4. The Royal Academy of Arts
The Royal Academy is synonymous with Reynolds. He was one of its founding members in 1768 and its first-ever President. A statue of him, dating from 1931, by sculptor Alfred Drury (1856-1944) is located in front of the main entrance. The inscription on it was carved in 2002. Can you see the fountains near the statue? Installed in 2000, they are arranged in the pattern of the planets at the time of Reynolds’ birth.
Reynolds combined his painting with running the Academy for some 20 years, helping to develop its theories and becoming its chief spokesperson. It was originally located in Pall Mall, before moving to Somerset House and the National Gallery in Trafalgar Square before to its present location.

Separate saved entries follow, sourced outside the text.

triclinic BeTh<sub>4</sub>Zr<sub>2</sub>Cl<sub>12</sub> (space group P-1) was studied in ML-HSE06 with spin-orbit coupling, where its predicted bandgap equals 1.03 eV.
Within ML-HSE06, hexagonal BaNi<sub>5</sub>Ga<sub>3</sub> (space group P-6m2) is found to have a predicted bandgap of 0.00 eV.
Within ML-HSEsol, In17NbSb6O36 (space group Pm) is found to have a predicted bandgap of 1.10 eV.
Within ML-HSE06, monoclinic C<sub>9</sub>H<sub>12</sub>BNO<sub>4</sub> (space group P2<sub>1</sub>) is found to have a predicted bandgap of 4.85 eV.
orthorhombic SrNb<sub>2</sub>O<sub>4</sub> (space group P2<sub>1</sub>2<sub>1</sub>2<sub>1</sub>) was studied in ML-HSE06, where its predicted bandgap equals 1.91 eV.
Within ML-HSE06, monoclinic Cd<sub>2</sub>Fe<sub>2</sub>O<sub>5</sub> (space group Pm) is found to have a predicted bandgap of 2.19 eV.
Within ML-HSE06, Am3VAgTe2S6 (space group Immm) is found to have a predicted bandgap of 0.00 eV.
Within ML-HSE06, orthorhombic Ba<sub>2</sub>PtCu (space group Amm2) is found to have a predicted bandgap of 0.00 eV.
tetragonal La<sub>6</sub>PdZn (space group I4/mmm) was studied in ML-HSE06, where its predicted bandgap equals 0.00 eV.
orthorhombic BCuAl<sub>2</sub>Te<sub>4</sub> (space group Pmn2<sub>1</sub>) was studied in ML-DD-RSH-CAM with spin-orbit coupling, where its predicted bandgap equals 1.80 eV.
rhombohedral Na<sub>3</sub>FeSc<sub>2</sub>Cr<sub>2</sub>O<sub>9</sub> (space group R3m) was studied in ML-HSE06, where its predicted bandgap equals 2.99 eV.
orthorhombic CaYAgTe<sub>2</sub>S (space group Cmcm) was studied in ML-HSE06, where its predicted bandgap equals 1.44 eV.
Within ML-GW (G0W0@r2SCAN), MnTiO4 (space group P-421m) is found to have a predicted bandgap of 2.02 eV.
Within ML-HSE06, monoclinic BaSr(SO<sub>3</sub>)<sub>2</sub> (space group C2/c) is found to have a predicted bandgap of 5.94 eV.
monoclinic Hf<sub>8</sub>WS<sub>15</sub>O<sub>64</sub> (space group Cm) was studied in ML-HSE06, where its predicted bandgap equals 3.59 eV.
rhombohedral CuSbP<sub>2</sub>Te<sub>6</sub> (space group R-3) was studied in ML-HSE06, where its predicted bandgap equals 1.08 eV.
Within ML-HSE06, rhombohedral Ag<sub>2</sub>SnGe<sub>2</sub>Pb (space group R-3m) is found to have a predicted bandgap of 0.00 eV.
monoclinic PtSnSe<sub>3</sub> (space group C2/m) was studied in ML-HSE06, where its predicted bandgap equals 1.12 eV.
Within ML-HSE06, Y2ZnPtO6 (space group P21/c) is found to have a predicted bandgap of 3.60 eV.
monoclinic GaThBr<sub>6</sub> (space group C2/m) was studied in ML-HSE06, where its predicted bandgap equals 3.40 eV.
Within ML-HSE06, tetragonal Ba<sub>2</sub>MnSi<sub>2</sub>O<sub>7</sub> (space group P422) is found to have a predicted bandgap of 4.43 eV.
orthorhombic Ce<sub>2</sub>MgSiN<sub>4</sub> (space group Pnma) was studied in ML-HSE06, where its predicted bandgap equals 1.79 eV.
SrY3In4 (space group P4/mmm) was studied in ML-HSE06, where its predicted bandgap equals 0.00 eV.
cubic Ba<sub>4</sub>PbZr<sub>3</sub>O<sub>12</sub> (space group Im-3m) was studied in ML-HSE06, where its predicted bandgap equals 3.86 eV.
Within ML-HSE06, monoclinic Tl<sub>2</sub>SnSeO (space group P2<sub>1</sub>/m) is found to have a predicted bandgap of 0.77 eV.
monoclinic Al<sub>10</sub>Ge<sub>2</sub>O<sub>19</sub> (space group Pm) was studied in ML-GW (G0W0@r2SCAN), where its predicted bandgap equals 6.52 eV.
hexagonal Mg<sub>4</sub>TiBe<sub>4</sub>SnTe<sub>6</sub> (space group P-62m) was studied in ML-HSE06, where its predicted bandgap equals 0.33 eV.
GeTaN3 (space group R-3m) was studied in ML-HSE06, where its predicted bandgap equals 1.80 eV.
trigonal Sr<sub>3</sub>Mn<sub>2</sub>ZrO<sub>9</sub> (space group P-3m1) was studied in ML-HSE06, where its predicted bandgap equals 3.10 eV.
Mn5RuO12 (space group C2/m) was studied in ML-HSE06, where its predicted bandgap equals 1.68 eV.
orthorhombic Mg<sub>9</sub>SnSe<sub>9</sub>S<sub>2</sub> (space group Pmn2<sub>1</sub>) was studied in ML-HSE06, where its predicted bandgap equals 2.47 eV.
tetragonal CePuMn<sub>2</sub>As<sub>2</sub>O<sub>2</sub> (space group P4/mmm) was studied in ML-HSE06, where its predicted bandgap equals 0.73 eV.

The annual discourses Reynolds gave to students were eventually published and remain with us as some of the earliest formal art lessons in England. Today the Academy’s aim, in the words of its eighteenth-century founders, is ‘to promote the arts of design’ by presenting a broad range of visual art to the widest possible audience. Free and paid-entry exhibitions are on offer all year round. Find out more.
• Retrace your footsteps back to Piccadilly Circus and then towards Leicester Square along Coventry Street, turning left onto Wardour Street (by M&Ms London).
• Take the second right on to Gerrard Street, now in the heart of Chinatown.
5. The Literary Club
About two thirds of the way along Gerrard Street, on the left, you’ll find the Xing Long Men Supermarket. Look to the left of the main door and you’ll see a plaque on the wall dedicated to Reynolds and Dr Samuel Johnson. This is the site of the old Turk’s Head Tavern where, from 1762-1784, the Literary Club they co-founded frequently met.
• Walk to the end of Gerrard Street and round to the right onto Newport Court.
• Take the second left onto Little Newport Street.
• You'll see Leicester Square tube station at the end of the road.
Other places of interest
• Bond Street links Piccadilly to Oxford Street, and is the place where Reynolds dined in a pub called the Star and Garter Inn on 4 March 1771 with his friend, John Parker II (of Saltram).
• Not much further away, Mayfair’s Conduit Street, which links Bond Street to Regent Street, is the place where John Parker II’s parents (John Parker I and Lady Catherine) kept a London home. Lady Catherine passed away at the property on 11 August 1758. It's said that she gave a young Sir Joshua Reynolds his very first pencil!
• St. Paul’s Cathedral in the city of London is where Reynolds’ funeral took place in 1792.
• Further afield, Reynolds had a weekend home called Wick House in Richmond Hill. The Grade II listed property is much changed since Reynolds’ day but is located to the right of the Royal Star and Garter Home. The property has an excellent view, which Reynolds painted in 1780. It’s said that when J.M.W Turner selected the location of his home in Twickenham, he chose it so he could see Wick House from his window.